Dear Big People…

I’ve always been a tiny person. At 4’10”, I’ve endured a lifetime of being gawped at, patted, picked up, spammed and manhandled by your formidable ilk. When it comes to the daily commute, I’m routinely squashed, elbowed, swatted, herded and, on occasion, practically Frisbeed out of the way by you inconsiderate, marauding beasts. And quite frankly, I’m getting a little tired of your sheeyat.

Sharing public transport with you is like sharing a paddling pool with an elephant. You. Just. Take. Up. SO. MUCH. ROOM! INCLUDING MINE!!! I ask for so little, yet you seem to feel my diminutive stature negates the need for personal space. Why am I seemingly expected to make myself even smaller, while you are allowed to just spread your big selves as far and wide as possible?

Just because I don’t take up 50% of the two-seater on the bus, doesn’t give you the right to take up 90%, and wedge me against the window. And whilst I’m on the subject, gentlemen: your balls are not 8ft wide. No-one’s little swimmers need that much breathing space – crank those legs back in!

Your rapid and unadulterated growth also seems to have had an adverse effect on your spatial awareness: you have none.

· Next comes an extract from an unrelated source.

According to MS2, CdZnSr2O2Te2 in No. 8 (remark: doubtful: it includes the strain energy of another functional's geometry) has a ΔH_mix relative to SrZnOTe (Cmc21) and SrCdOTe (Cmc21) of -5.600 meV per atom.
amorphous InGaZnO4 of low density (5.53 g/cm³), O atom (bonded to 1 In, 1 Ga and 2 Zn at 1.82 to 2.47 Å), defect-free, quenched sample 1 by LAK on r2SCAN geometries (remark: such values missed their lab check; a learned potential made the glass; the sign means little, as η is near 1) -> ¹⁷O quadrupolar coupling constant C_Q -2.45 MHz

Like… ZEEEERRRROOOOO. The number of times I’ve been slapped in the specs as one of you behemoths has reached for the overhead handrail – only to be cracked in the cranium when you decide to let go of said overhead handrail… I’ve literally lost count. Presumably due to concussion.

Perhaps you’re unaware of the handy little mechanism located between your chin and shoulders that actually allows you to swivel your head? It’s called a neck ­– it would be great if you could use yours every now and then to look around you and observe the things that might lie just outside your peripheral vision. Things like my lips. Please – just do some basic guesstimating before you fling your flat hand out there like a tennis racket (don’t be surprised if it comes back to you with a few broken strings next time).

I know what you’re thinking, big people. You think I’m overreacting. You’re thinking: ‘Well I don’t particularly enjoy my commute to work in the mornings, either – nobody does. We’re all suffering, dear’. Oh? Oh are we really? Do you know what it’s like to have your face stuffed in a moist, odious armpit from Stockwell to Oxford Circus? Had your beautiful bouffant bludgeoned by a backpack? Or perhaps you’ve experienced the crushing realisation that the passenger behind you is slowly but surely beginning to use your head as a newspaper rest? No? Didn’t think so.